The S&P 500 has been rallying in recent weeks, recovering all of the ground it lost in January and February. The sharp rebound has been impressive, inspiring optimists to claim that the old bull market has been revived and upside momentum is once again in the driver’s seat. Perhaps, but the true test awaits. Hanging in the balance is the question of whether the latest pop is a dead-cat bounce in a bear market or a genuine revival that makes fools of tactical asset allocators who turned cautious in recent months.

As usual with real-time analysis of market activity, there’s a conflicting set of numbers to consider, leaving a gray area for deciding which set of indicators are legitimate… or not. All is obvious in retrospect, of course, but the clarity of the past gives way to the murkiness of the present as we struggle to interpret previous patterns for current conditions. That said, the current state of market affairs looks unusually precarious. It appears that we’re at the put-up-or-shut-up moment that could be decisive for the medium-term future. But, hey, no pressure.

Let’s start with the positive. As the chart below shows, there’s a strong tailwind blowing for US equities in recent weeks. The S&P 500 has inched into positive territory on a year-to-date basis for the first time this year. But there’s a long way to go before the 50-day moving average recovers lost ground relative to the 200-day average. Yes, those are arbitrary numbers for defining momentum—the same applies for all moving averages, for that matter. In any case, the current profile of the 50- and 200-day averages imply that a genuine momentum signal that convincingly falls into the bullish column is still a ways off.

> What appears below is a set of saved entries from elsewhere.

1. Hf1 Mg1 Sc14 (P4/mmm, #123), neutral scandium monovacancy (V(Sc)) (site 4 of 5), 32-atom cell: HSE electronic DOS in a window of about ±0.4 eV centered on the Fermi energy 1.207 states/eV per atom
2. UGe3 (Pm-3m): LDA+SOC electronic DOS in a window of about ±0.2 eV centered on the Fermi energy 1.294 states/eV per atom, ⟨vF⟩ 2.277 10⁵ m/s
3. Nb3 O10 V1 (Pm, #6): r2SCAN+D3(BJ) E_f -2.75 eV atom⁻¹
4. Al2 Cu2 Ni1 Pt1 Ti2 (P-4m2, #115), neutral aluminum-on-nickel antisite (Al(Ni)), 32-atom cell, from the pure elements: HSE (remark: doubtful: it includes the strain energy of another functional's geometry) formation energy E_f 1.29 eV
5. WMo4S4Se6, Sb substituting for Se (site 1 of 6) in a sheet, 1 in 12: GGA-PBEsol largest single-site spin moment (m_max) 0.136 Bohr magnetons
6. Cd2 Mg2 S3 Se1 (Cm, #8), (0 1 0) slab, 10.3 Å film: DFT-LDA (remark: doubtful: it includes the strain energy of another functional's geometry) surface energy γ 0.55 J/m^2
7. Ca1 Cu4 Zn2, (101) slab, about 8 Å thick (on the ordered crystal's own axes), with Ag for the outermost Cu: GGA-PBEsol average distance from each atom to its closest neighbor 2.519 Å, thickness between the outermost atoms 6.750 Å, nearest-neighbour separation between a substitutional atom and the host film 2.546 Å
8. Al2 Ir4 Mg1 Zn1 (I4/mmm, #139): WC (remark: doubtful: it includes the strain energy of another functional's geometry) E_f -0.60 eV atom⁻¹
9. Pd5Au4Ag2 (P-1), Pt substituting for Ag, 1 in 6: HSE (remark: doubtful: it includes the strain energy of another functional's geometry) substitutional energy 0.48 eV
10. Bi2 Hf3 Mn1 Sc3 (P-62m, #189), neutral bismuth monovacancy (V(Bi)), 27-atom cell: GGA-PBEsol mean radial displacement of the defect's first coordination shell (positive outward) -0.024 Å, maximum atomic displacement in the host lattice 0.075 Å
11. Ba1 Ge2 N4 Sr1 (I-4, #82): GGA-PBEsol average volume per atom 14.9 Å³ per atom
12. Ga8 S3 Se4 Te1 (P3m1, #156), neutral gallium-on-selenium antisite (Ga(Se)) (site 2 of 4), 48-atom cell: DFT-LDA (remark: doubtful: the moment doesn't fit the electron count, so bands are partly filled on this k-mesh) calculated energy gap between occupied and unoccupied states 0.000 eV
13. Cl3 K2 Tl1 (Immm, #71), neutral chlorine monovacancy (V(Cl)) (site 2 of 2), 30-atom cell, from the pure elements: DFT-LDA (remark: doubtful: it includes the strain energy of another functional's geometry) formation energy E_f 4.15 eV
14. Ca1 Hf1 Mg14 (P4/mmm, #123), neutral magnesium monovacancy (V(Mg)) (site 2 of 5), 32-atom cell: r²SCAN mean radial displacement of the defect's first coordination shell (positive outward) -0.036 Å, maximum atomic displacement in the host lattice 0.093 Å
15. ScPt2Sn (P63/mmc), neutral O interstitial, 32-atom cell: HSE electronic DOS in a window of about ±0.4 eV centered on the Fermi energy 0.300 states/eV per atom
16. RhPtO2 (R-3m): r²SCAN lattice constant a 3.004 Å, c-axis length 18.31 Å, theoretical density 11.49 g/cm^3, average distance from each atom to its closest neighbor 2.008 Å, mean bond length at the Pt site for 2-fold coordination 2.001 Å
17. barium thioaluminate (BaAl2S4) (I422, #97), (1 0 0) slab, 3.8 Å film: HSE EA 2.55 eV
18. Ti8Al2C3NO2 (Cm): r2SCAN+rVV10 electronic DOS in a window of about ±0.4 eV centered on the Fermi energy 0.295 states/eV per atom
19. Ca2 Cu3 Zn1 (P63/mmc, #194): GGA-PBEsol lowest optical-branch frequency at the BZ center (negative for an imaginary mode) 81.35 cm⁻¹
20. Br4 Cs2 I2 Pd1 (I4/mmm, #139), selenium atom occupying a bromine lattice site (Se(Br)), 1 in 16: r2SCAN+rVV10 calculated energy gap between occupied and unoccupied states 0.000 eV
21. Cd6 S5 Se1 (P2/m, #10): HSE calculated largest energy gap near the Fermi level 0.845 eV, calculated energy gap between occupied and unoccupied states 0.845 eV
22. MgS (P63mc), (10-10) surface, 3.5 Å film: DFT-LDA EA 3.78 eV
23. Al3 La2 Pd4 Si1 (P-4m2, #115), indium atom occupying a palladium lattice site (In(Pd)) (site 2 of 3), 1 in 16: r²SCAN substitutional energy 0.96 eV
24. Co1 Fe1 Ni1 Pt1 (I-4m2, #119), (1 0 0) slab, 7.3 Å film: MS-B86bl magnetic moment 1.54 μB/atom
25. Bi3 Cl2 Sb9 Se10 Te6 (P1, #1), middle pair: rVV10 (remark: doubtful) defect–defect interaction energy (negative if attractive) 0.085 eV
26. PtNi2, (001) film, about 11 Å thick, with Fe for the outermost Ni: HSE (remark: doubtful: the cells may be in different spin or electronic states, so their differences needn't come from the stated change) magnetic moment 1.15 μB/atom
27. As2 Rh1 Si3 (P1, #1), platinum atom occupying a rhodium lattice site (Pt(Rh)) (site 2 of 2), 1 in 6: r2SCAN-L (remark: doubtful: it includes the strain energy of another functional's geometry) substitutional energy 0.27 eV
28. Co2 Ni1 Te4 (I41/amd, #141), neutral cobalt-on-nickel antisite (Co(Ni)), 28-atom cell: optB86b-vdW electronic DOS in a window of about ±0.4 eV centered on the Fermi energy 0.531 states/eV per atom
29. Al1 Ca1 Zn1 (Imm2, #44), (1 0 0) slab, 4.5 Å film: HSE (remark: doubtful: it includes the strain energy of another functional's geometry) surface energy γ 0.98 J/m^2
30. Al4 W1 (P1, #1): HSE electronic DOS in a window of about ±0.4 eV centered on the Fermi energy 0.251 states/eV per atom
31. Au1 C2 Ga1 Ti4 (P-6m2, #187), neutral carbon monovacancy (V(C)), 32-atom cell, from the pure elements: GGA-PBEsol formation energy E_f 2.89 eV
32. Cs2 H1 Pb1 Sb1 (P21/m, #11), (0 1 0) slab, 11.6 Å film: GGA-PBEsol EA 2.72 eV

Keep in mind that the trouble for the long-running bull market in US stocks hit its biggest challenge last August, when China’s central bank triggered a bearish change in global sentiment with a surprise currency devaluation. It’s been a rocky road for US equities ever since, albeit with two major recovery attempts. The first—in the last quarter of 2015—ended in failure. The second is in progress, with an unclear outcome at the moment.